Introducing Time Series Models in SAP Analytics Cloud Smart Predict

Objectives

After completing this lesson, you will be able to:

Explain time series analysis in Smart Predict

Use Cases for Time Series Models

Use Augmented Analytics to Control Travel and Expenses

Time series forecasting is useful for estimating future values of a measure where you have a time dimension available to help you identify a trend.

In the case study, we walk you through a scenario for using time series models to control expenses.

What sort of topics can we investigate with a time series model?

You can answer questions, such as:

How will the revenue of a shop evolve over the next month?

What are the expected sales by product per region for the next weeks?

How will the stock of products vary in a warehouse over the following weeks?

How will cash flow evolve during the next quarter?

Time Series Analysis in Smart Predict

What is a time series?

A time series is a series of data points indexed in time order. Normally, a time series is a sequence taken at successive equally spaced points in time. For example, a time series can track the movement of revenue or costs over a specified period of time, with data points recorded at regular intervals. For example, weekly, monthly, quarterly, or annually.

Signals

Historical values of the target variable and the corresponding dates are required when building and training a time series model. This data 'couple' of date and target value is called the signal. The time series forecasting model in Smart Predict analyzes the signal. Values of other variables taken at the same dates (in the past and future) can be included as influencer variables for the model. The variables are used to refine the analysis of the signal.

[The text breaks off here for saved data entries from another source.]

{"formula": "FePdPtAu5", "sg": "#25", "xc": "GGA-PBEsol", "remark": "not the ground state; without LO-TO splitting", "highest Γ-point phonon frequency [cm-1]": 190}
{"formula": "NbVRu3Si2", "sg": "#160", "xc": "PET-OMAD-S (machine-learned potential)", "remark": "without LO-TO splitting", "highest Γ-point phonon frequency [cm-1]": 339}
{"formula": "CdSn4Te5", "sg": "#139", "xc": "PET-MAD-S 1.6 (machine-learned potential)", "remark": "without LO-TO splitting", "highest Γ-point phonon frequency [cm-1]": 120}
{"formula": "C10H9NO2", "sg": "#4", "xc": "PET-OMAD-S+D3(BJ) (machine-learned potential)", "remark": "without LO-TO splitting", "highest Γ-point phonon frequency [cm-1]": 3114}
{"formula": "BaAgInGa2", "sg": "Imm2", "xc": "SevenNet-l3i5 (machine-learned potential)", "remark": "without LO-TO splitting", "highest Γ-point phonon frequency [cm-1]": 165}
{"formula": "MgCdZnHgS4", "sg": "#25", "xc": "PET-OMAD-S (machine-learned potential)", "remark": "without LO-TO splitting", "highest Γ-point phonon frequency [cm-1]": 365}
{"formula": "Al4PAs3", "sg": "Amm2", "xc": "PET-OMAD-S+D3(BJ) (machine-learned potential)", "remark": "without LO-TO splitting", "highest Γ-point phonon frequency [cm-1]": 412}
{"formula": "Ta4Pd", "sg": "I4/m", "xc": "HSE", "remark": "without LO-TO splitting", "highest Γ-point phonon frequency [cm-1]": 185}
{"formula": "Ti2Ag5", "sg": "#139", "xc": "EAM (force field)", "remark": "without LO-TO splitting", "highest Γ-point phonon frequency [cm-1]": 257}
{"formula": "carbon dioxide", "sg": "#136", "case": "at 1 gigapascals", "xc": "SevenNet-l3i5+D3(BJ) (machine-learned potential)", "remark": "without LO-TO splitting", "highest Γ-point phonon frequency [cm-1]": 2312, "experiment": "CO2 (alpha-CO2 (cubic), Pa-3): highest zone-centre phonon = 2344 cm⁻¹ (film, 65 K, infrared transmission spectroscopy)"}
{"formula": "PtAu3Pd3Al", "sg": "#15", "xc": "PET-OMat-S (machine-learned potential)", "remark": "without LO-TO splitting", "highest Γ-point phonon frequency [cm-1]": 221}
{"formula": "SrAuGe3", "sg": "#107", "xc": "HSE", "remark": "without LO-TO splitting", "highest Γ-point phonon frequency [cm-1]": 222}
{"formula": "Pb2Hg3SeTe4", "sg": "#71", "xc": "SevenNet-0 (machine-learned potential)", "remark": "without LO-TO splitting", "highest Γ-point phonon frequency [cm-1]": 122}
{"formula": "IrSF", "sg": "#156", "xc": "PET-MAD-S 1.6+D3(BJ) (machine-learned potential)", "remark": "without LO-TO splitting", "highest Γ-point phonon frequency [cm-1]": 437}
{"formula": "C4HClN2S2", "sg": "#14", "xc": "PET-OMat-S+D3(BJ) (machine-learned potential)", "remark": "without LO-TO splitting", "highest Γ-point phonon frequency [cm-1]": 3111}
{"formula": "Lu4FeZn3", "sg": "#123", "xc": "r²SCAN", "remark": "without LO-TO splitting", "highest Γ-point phonon frequency [cm-1]": 188}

The signal is the target variable that you want to explain, or predict the values for, and is comprised of several components. If you want to forecast the product sales for the next six months, for example, Product sales is your signal variable. The components include:

The Trend identifies where the times series is headed and in which direction that it generally tends to go. It can be decreasing, increasing, or flat.

The Periodic are the seasonality and period patterns reproduced regularly over time.

The Fluctuation reflects the dependencies of the value of the signal at time "t" on previous values "t-1"… "t-10"… "t-n".

The Residuals are what remains of the signal when trends, periodics, and fluctuations have been removed. Residuals are considered to be white noise - a purely random effect.

Question: What is the name of the regular peaks and troughs shown by the orange line in the diagram below?

Answer: If you said Periodic, you are correct! The regular peaks and troughs shown in the diagram above is an example of a periodic signal.

Note

The time series forecasting model in SAP Analytics Cloud are additive. The forecasts are calculated by summing up the values calculated for the trend, the cycles, and the fluctuations.

Forecast Horizon

The horizon is the number of predictions to be estimated in the future. This number depends directly on the size of the historical data.

5:1 is a good ratio to estimate the horizon and get predictions with relevant confidence intervals. This means that if there are 100 historical cases, then 20 values of the target variable can be predicted in the future. To predict six months ahead, 30 months of historical data must be provided.

Best practice:

It is generally recommended to discard the history that is too far away in time.

Although 20 values or fewer can be chosen, if more are needed then it is better to collect more historical cases.

Using the predictive scenario settings when building your time series model, you can define the time window that is used, either using all available months or restricting to a certain time period.

In SAP Analytics Cloud, the historical data is automatically ordered chronologically and split into two sets:

The first 75% of the data is used to train the time series forecasting model.

The remaining 25% is used to select the best candidate model.

How is the data internally partitioned to optimize the predictive model?

Smart Predict uses the training and validation data sets and performs the following steps when creating a time series model:

From the training data set, several trial versions of the time series model are trained.

The best trial version of the time series model is selected.

The trial version is evaluated using the validation set.

The final predictive time series model is created.

Considerations When Creating a Time Series Forecasting Model

There are a few considerations to take into account when creating your time series forecasting model:

Scale of the predictions: Consider the scale of the predictions. For example, if historical data is captured every month, week, day, hour, or minute, then the predictions will be produced in the same unit of time. Therefore, if data values are recorded every month, it is not meaningful to request predictions for the next few days. If data is recorded every minute by sensors, but the minute is not relevant for the use case, then a higher unit of time such as hour should be used.

Aggregation: Consider the aggregation of data in the unit of time required and define an aggregation function.

For example, an aggregation function could calculate one value for the hour from the 60 values measured for each of the 60 minutes of this hour. It can be the first value, the last value, the mid-value, or a calculated value. For example, the average or a more complex formula.

An important point to keep in mind is the size of the aggregation. A large aggregation may hide information and decrease the quality of the predictions. However, an appropriate aggregation smooths the signal when there is a lot of noise. Test and experiment to choose the best aggregation function.

Sort the data: The historical data set must be cleaned so that each unit of time corresponds to only one value of the target variable. Smart Predict automatically sorts the data.